### WHAT IS REQUIRED
Use the page excerpt on the Vesey insurrection to answer these questions.
1. Which issue and page of The Nation are cited as the source?
2. In what city have activists fought to build a statue of Vesey?
3. What position at Harvard University does the excerpt say Drew Gilpin Faust holds?

### PAGE EXCERPT
According to Johnson, the Vesey insurrection was not a slave organized event, but one of hysteria created by political actors seeking office who needed a bit of gravitas to launch their agenda against others. The United States Supreme Court criticized the South Carolina Court for committing legalized murder.(Source: March 11, 2002 issue of The Nation pg. 22)


Why is this important for our students? Black activist in South Carolina have fought to build a statue of Vesey in the city of Charleston. They were met by opposition due to a false notion that Vesey was plotting murder. Vesey was a man of honor and character; he informed others of the inherent wrongs found in America. He discussed God and how America was not a Godly nation due to its actions. There are scholars who disagree with the new interpretation of Vesey and the construction of a public statue. Concord Academy graduate and now Harvard University president, Drew Gilpin Faust, noted that “I have problems with finding heroism as the purpose of history.” It appears that her perspective is one of not turning heroism into history. Though she seems to favor this new interpretation, it is hard to tell if she favors this statue, which you can read about here.

### SUPPLIED MATERIAL
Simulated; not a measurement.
{"formula": "RuPd", "space_group": "P4/nmm", "property": "Mössbauer parameters", "of": {"nucleus": "99Ru"}, "method": {"name": "r²SCAN", "program": "dft", "known_error": "In our tests its isomer shifts missed 11 measured ones by 0.06 mm/s on average, of a range of 1.9."}, "notes": ["The parameters are for atoms at rest. Velocities are for the γ ray of 89.4 keV. The coupling is eQVzz, for the excited level's tabulated quadrupole moment Q of +231 mb (Stone, IAEA, INDC(NDS)-0833, 2021).", "The isomer shift is against Ru metal, from the density at the nucleus by a straight line that is fitted to the measured shifts of 11 sites. Four of those are complex ions, which we calculated in salts of our own choice. We haven't compared this nucleus's calculated couplings with measured ones."], "values": {"sites": {"Ru": {"isomer_shift_mm_per_s": -0.02, "quadrupole_coupling_mm_per_s": 0.06, "Vzz_1e21_V_per_m2": 0.78, "asymmetry": 0, "Vzz_axis": "along c"}}}, "structure": {"origin_choice": 2, "cell": {"a": 2.71, "c": 7.755}, "sites": [["Ru", "2c", 0.25, 0.25, 0.1099], ["Pd", "2c", 0.25, 0.25, 0.6326]], "relaxed_in": "r²SCAN", "starting_structure": "a calculated one from the Alexandria database"}, "ground_state": {"method": "r²SCAN", "program": "dft", "energy_above_hull_meV_per_atom": 79, "magnetic_order": "none"}, "notes_on_the_results": {"notes": ["By Löwdin's projections, Ru's d orbitals hold 7.15 electrons, and dxy + dx²−y² − (dxz + dyz)/2 − dz² is +0.05, with z along the axis of Vzz. These counts move charge from anions to cations, so they compare only between sites with like neighbours, and to about 0.03 electron. A positive imbalance makes Vzz more positive, but uneven p orbitals, which aren't counted, often outweigh it."]}, "run_times": {"this_property": ["r²SCAN single point with electric field gradients (4 atoms, 16,820 k-points): 14 s on 16 vCPUs (AMD EPYC).", "r²SCAN single point with electric field gradients (4 atoms, 6,776 k-points): 31 s on 4 vCPUs (Intel Xeon).", "r²SCAN single point (4 atoms, 3,468 k-points): 21 s on 4 vCPUs (Intel Xeon).", "Together these used 7.2 vCPU-minutes."]}}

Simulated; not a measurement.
{"formula": "Cs2HgSn3S8", "space_group": "P2_12_12_1", "property": "the gap and the moments in a hybrid functional", "method": {"name": "a hybrid functional, starting from the crystal as relaxed in r²SCAN+rVV10", "program": "dft", "settings": {"hybrid": "PBE0"}, "run_in": "PBE0", "as_run": ["The DFT code calculated the crystal as relaxed in r²SCAN+rVV10, with no atom moved, in PBE0, which has 25% exact exchange at every range, with the rest of exchange and correlation from PBE."], "in_general": "Bands and any moments are made self-consistent in the hybrid from the ground state's magnetic order, with atoms held and without spin–orbit coupling. The less a crystal screens, the more exact exchange it needs. In our tests against 125 nonmagnetic solids' measured gaps, HSE06 was mostly nearer where PBE0 gave under 5 eV, which averaged 0.5 too wide. PBE0 was nearer above. Beyond 6.5 eV both fell short. The DFT code gives the levels and the moments, and our own scripts find the band edges among them."}, "notes": ["The DFT code calculated the crystal as relaxed in r²SCAN+rVV10, with no atom moved, in PBE0, which has 25% exact exchange at every range, with the rest of exchange and correlation from PBE."], "structure": {"cell": {"a": 7.676, "b": 12.216, "c": 17.966}, "sites": [["Cs", "4a", 0.2353, 0.1836, 0.1594], ["Cs", "4a", 0.2468, 0.1297, 0.5515], ["Hg", "4a", 0.0262, 0.9956, 0.3488], ["Sn", "4a", 0.0147, 0.4787, 0.653], ["Sn", "4a", 0.2318, 0.4242, 0.9845], ["Sn", "4a", 0.2364, 0.4487, 0.322], ["S", "4a", 0.0059, 0.1013, 0.7385], ["S", "4a", 0.0018, 0.614, 0.5518], ["S", "4a", 0.0246, 0.8815, 0.2283], ["S", "4a", 0.0334, 0.8687, 0.4617], ["S", "4a", 0.2305, 0.8625, 0.8528], ["S", "4a", 0.2316, 0.6282, 0.1594], ["S", "4a", 0.2365, 0.6178, 0.9506], ["S", "4a", 0.2421, 0.6422, 0.3575]], "relaxed_in": "r²SCAN+rVV10", "starting_structure": "a measured one from the Crystallography Open Database"}, "values": {"band_gap_by_PBE0_in_eV": 3.29}, "notes_on_the_results": {"notes": ["Band gap (PBE0): 3.29 eV, direct, at Γ. r²SCAN+rVV10's own gap is 1.99 eV, and direct."]}, "run_times": {"this_calculation": ["PBE0 single point with band energies (56 atoms, 4 k-points, bands at 6 k-points): 2.5 min on 32 vCPUs (AMD EPYC)."]}}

### OUTPUT
1. The March 11, 2002 issue, page 22, is cited.
2. They have fought to build it in Charleston.
3. Drew Gilpin Faust is said to be the president of Harvard University.